As you know, USEC was unsuccessful in getting their loan guarantee last year. They did obtain the $44 million of funding for the first phase of that $300 million RD&D program that they are talking about, in which really that $44 million keeps us working at kind of the low level of production that we worked at through last year for the first quarter of this year. The RD&D program is intended to be a $300 million program. They’ve obtained $44 million worth of funding, and it is all intended to be a bridge to the loan guarantee. But USEC continues to work very hard to get the full funding of the RD&D, but that’s still not in place.

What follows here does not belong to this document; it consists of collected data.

Calculated properties

| formula | space group | system | theory | remark | result | experiment |
|---|---|---|---|---|---|---|
| Fe4Co3 | I4/mmm, No. 139 | - | HSE06 | doubtful: it includes the strain energy of another functional's geometry | formation enthalpy -0.38 eV per atom | - |
| ordered In0.75Al0.25P | I-42m, No. 121 | Pb_{In} defect (site 1 of 2), sublattice concentration 1/12 | HSE06 | doubtful: it includes the strain energy of another functional's geometry | ΔE_sub 1.89 eV | - |
| ZrCo3Si2 | C2/m | neutral Zr-on-Co antisite (site 1 of 5), 36-atom cell | r2SCAN+rVV10 | - | DOS within ~0.4 eV of EF 0.601 states/eV per atom | - |
| Ti2W2AlC3 | P-6m2, No. 187 | Cd_{Al} defect (next to 6 Al and 6 W), dopant: Cd, 25% | optPBE-vdW | - | DOS within ~0.4 eV of EF 0.478 states/eV per atom | - |
| ordered Ta0.25Nb0.75S2 | Imm2, No. 44 | - | PET-OMat-S (machine-learned potential) | doubtful: it includes the strain energy of another functional's geometry | mixing enthalpy with respect to P63/mmc TaS2 and P63/mmc NbS2 -0.891 meV/atom | - |
| HgGe2S2 | R-3m | (11-20) surface, 5.4 Å film | optB88-vdW | - | ionization energy 4.71 eV | - |
| MnNiSn | P6_3/mmc, No. 194 | (11-20)-oriented surface, slab thickness = 6.5 Å | r2SCAN | - | DOS within ~0.2 eV of EF 0.560 states/eV per atom; spin polarization ratio near the Fermi energy -27.88 %; largest local magnetic moment (spin contribution) 4.197 μ_B | - |
| ordered Li3AcAs0.5P1.5 | Cm, No. 8 | - | HSE06 | - | average distance between P and its 4 nearest neighbours 2.586 Å; average distance between As and its 4 nearest neighbours 2.616 Å | - |
| scheelite-type calcium molybdenum oxide | - | Ge_{O} defect, sublattice concentration 1/16 | HSE06 | - | calculated width of the largest electronic gap close to EF 2.099 eV; calculated ε(lowest unoccupied) − ε(highest occupied) 1.432 eV | undoped CaMoO4 (I41/a): band gap 3.87 eV (powder, optical band gap) |
| YAu8Al2 | C2/m, No. 12 | Zr_{Y} defect, sublattice concentration 1/4 | BLYP | - | DOS within ~0.4 eV of EF 0.301 states/eV per atom | - |
| Ti2Co3Cu3 | Fmmm | - | LDA | - | DOS within ~0.4 eV of EF 0.534 states/eV per atom | - |
| Zr2WSi2 | P4/mbm, No. 127 | (100)-oriented surface, slab thickness = 13.3 Å | PET-OMat-S (machine-learned potential) | - | E_surf 2.38 J/m^2 | - |
| Sc2PBi | P63/mmc | - | PET-OMat-S (machine-learned potential) | without LO-TO splitting | highest optical phonon frequency at Γ 321 cm-1 | - |
| ordered Sn0.4Ge0.6Se0.4Te0.6 | R3m, No. 160 | neutral V_{Ge} defect (site 3 of 3), 40 atoms per supercell | HSE06 | - | calculated width of the largest electronic gap close to EF 0.455 eV; calculated ε(lowest unoccupied) − ε(highest occupied) 0.000 eV | - |
| Pd3Te2 | R32 | (0001) surface, 10.6 Å film | r2SCAN | - | calculated Eg 0.00 eV | - |
| Nb4Au | C2/m | (001) surface, 21.7 Å film | r2SCAN+rVV10 | - | DOS within ~0.2 eV of EF 0.868 states/eV per atom | - |
| Mg2Zn4Se2S3Te | Cm, No. 8 | - | PBEsol | - | mh* (harmonic average over directions) 0.355 m_e; mixing enthalpy with respect to Cm Mg2Zn4Se5Te and Cm Mg2Zn4S5Te -2.659 meV/atom | - |
| Sc3RhCo2 | P4/mmm | (101) surface, 5.9 Å film | r2SCAN | - | total magnetic moment per atom 0.30 μB/atom | - |
| MgCd5Te6 | R3, No. 146 | vanadium replacing Cd (site 1 of 3), sublattice concentration 1/10 | r2SCAN | - | unit-cell parameter a 8.002 Å; length of lattice vector c 22.54 Å; avg. dopant–NN distance (4 neighbors) 2.740 Å; ΔV/V (per-atom volumes) -0.852 % | - |
| Mn2Ge | I4/mmm, No. 139 | (001)-oriented surface, slab thickness = 6.1 Å | PBEsol | - | calculated Eg 0.00 eV | - |
| WRh3 | P6_3/mmc, No. 194 | (10-11)-oriented surface, slab thickness = 12.7 Å | r2SCAN | - | E_surf 3.06 J/m^2 | - |
| RbTlAu2I4 | I222 | (010) surface, 12.8 Å film | PET-MAD-S 1.6 (machine-learned potential) | - | E_surf 0.11 J/m^2 | - |
| ilmenite-type ZnGeO3 | R-3 | - | DD-r2SCANH | - | calculated width of the largest electronic gap close to EF 5.617 eV; calculated ε(lowest unoccupied) − ε(highest occupied) 5.617 eV | - |
| L12 TaCo3 | Pm-3m, No. 221 | Ag_{Co} defect, sublattice concentration 1/24 | r2SCAN | - | unit-cell parameter a 3.622 Å; avg. dopant–NN distance (12 neighbors) 2.623 Å; ΔV/V (per-atom volumes) 1.805 % | - |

They are still working actively to try and make that occur and we continue to be supportive there and continue to work with them as we can.

Brandon Bethards

Management

I would also add to that, that the GY ‘13 budget from the administration did include 150 million for the GY ‘13 period and the 44 is basically in the current year, and are looking at other opportunities. I’d say that I find excellent support on both sides of the aisle for the need to proceed with the American Centrifuge Project, but you have the current political complexities. They are trying to do something that everybody agrees on in Washington these days, but USEC is working very hard to solve that problem. We have great deal of confidence in building something.

Operator

Operator

This concludes the Q&A section for today’s call. I’d now like to turn the call back over to Mr. Michael Dickerson for any closing remarks.

Michael Dickerson

Management

Thanks, Janetta, and thank you for joining us everyone this morning. That concludes our call. We will have a replay of this call available for a limited time on our website. We will also have in our website a company overview that’s got some additional information that we will share with investors and analysts through the balance of this quarter. If there is anybody left in the queue or would like any follow-up, I will be available throughout the day, please give me a call directly. Thanks everyone and goodbye.

Operator

Operator

Ladies and gentlemen that concludes today’s conference. Thank you for your participation. You may now disconnect. Have a great day.